__EXTRACT__:
- - -

[e2e] GRID Network Research
helbakou at nortelnetworks.com
Wed May 8 14:23:21 PDT 2002
What GRID stands for and what is its web site ?
From: Jon Crowcroft [mailto:Jon.Crowcroft at cl.cam.ac.uk]
Sent: Wednesday, May 08, 2002 9:11 AM
To: end2end-interest at postel.org
Subject: [e2e] GRID Network Research
the GGF (see usal web site) are interested in inpout on this:
(we will also generate a doc about the 10 things grid people wish
network people knew!)
comments to me!
Outline Draft for:
Top ten things network engineers wish grid programmers knew
Top ten things grid programmers wish network engineers knew
Jon Crowcroft et al...26/4/2002
This is a draft contribution for a document for the GHPNRG
amongst other places)
which is meant to list topics that the network community is
working on and is sometimes asked alarming questions about by
folks who make intensive (and quite well educated) use of
networks, such as Global GRID Forum people.
It is currently a list of topics and references. I might expand
the list, and it certainly needs lots of explanatory text. It
might be neat of this was from the GNT!.
1/ Congestion Control (contrariwise: see QoS)
is this always necessary? no, but beware of ISPs who
mandate it, and if you think you can use less than recent history rather
than recent measurements, look at the Congestion Manager and TCP
PCB state shearing work first!
This is not optional in a non QoS network (which is just
about any network) - adaption is mandatory
AIMD and Equation Based
AIMD is not the only solution to a fair, convergent
control rule for congestion avoidance and control. Other
solution are around - Rate based, using loss, or ECN feedback,
can work to be TCP fair, but not generate the characteristic Saw
Assumptions and errors
Most _connections_ do not behave like the Padhye
equation, but most bytes are shipped on a small number of
connections , and do - c.f. Mice and Elephants.
The jury is still out on whether there are non greedy TCP flows
(ones who do not have infinite sources of data at any moment)
RMT and Unicast
Reliable Multicast Transport protocols (PGM, ALC) use
a variety of techniques to mimic TCP mainly.

- - -

__ACTIVITY__:
Check each statement against the post on GRID network research above, answering yes or no and quoting the deciding words: (a) AIMD is the only way to get a fair, convergent rule for congestion control; (b) a small number of connections carry most of the bytes; (c) PGM and ALC are Reliable Multicast Transport protocols.

__SUPPLIED INFORMATION__:
- - -

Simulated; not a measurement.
{"formula": "SrLaON", "space_group": "Pbcm", "property": "spin–orbit splittings at the band edges", "method": {"name": "r²SCAN with spin–orbit coupling", "program": "dft", "known_error": "In our tests on 11 semiconductors with no atom heavier than tellurium, r²SCAN's split-off energies were typically 5% under the measured ones (in Carrier and Wei, arXiv:cond-mat/0403409), while its gaps are usually too narrow, and its spin splittings have had only one test against measurement (Sakano et al., arXiv:1205.3005)."}, "notes": ["The bands, and so the gap, were made self-consistent with spin–orbit coupling, with no atom moved.", "The crystal has an inversion, which with time reversal keeps every level twofold, so no band's spins are split.", "The remaining notes are on the crystal's structure and ground state.", "The crystal's relaxation began in space group Pca2_1 with 16 atoms in the primitive cell, and ended within 0.03 Å of the higher symmetry of space group Pbcm.", "The gap in r²SCAN is typically 20 to 30% too narrow, by our tests."], "values": {"r²SCAN_gap_without_the_coupling_eV": 1.36, "r²SCAN_gap_with_the_coupling_eV": 1.33, "valence_top_at": "Γ", "conduction_bottom_at": "Γ", "valence_spin_splitting_meV": 0, "valence_spin_splitting_coefficient_α_eV_Å": 0, "conduction_spin_splitting_meV": 0, "conduction_spin_splitting_coefficient_α_eV_Å": 0}, "structure": {"cell": {"a": 8.695, "b": 7.348, "c": 5.251}, "sites": [["Sr", "4d", 0.1231, 0.0837, 0.25], ["La", "4d", 0.3729, 0.5777, 0.25], ["O", "4d", 0.1243, 0.4193, 0.25], ["N", "4d", 0.3827, 0.9103, 0.25]], "relaxed_in": "r²SCAN", "starting_structure": "a calculated one from the Open Quantum Materials Database"}, "ground_state": {"method": "r²SCAN", "program": "dft", "energy_above_hull_meV_per_atom": 74, "magnetic_order": "none"}, "notes_on_the_results": {"notes": ["Without the coupling, neither edge is a threefold level that lies clear of the other bands, so no split-off energy is given."]}, "run_times": {"this_property": ["r²SCAN+SOC single point with band energies (16 atoms, 45 k-points, with a search for the band edges over many further k-points): 19 s on 16 vCPUs (AMD EPYC)."]}}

- - -

__PROBLEM SOLUTION__:
(a) No: "AIMD is not the only solution to a fair, convergent control rule".
(b) Yes: "most bytes are shipped on a small number of connections".
(c) Yes: "Reliable Multicast Transport protocols (PGM, ALC)".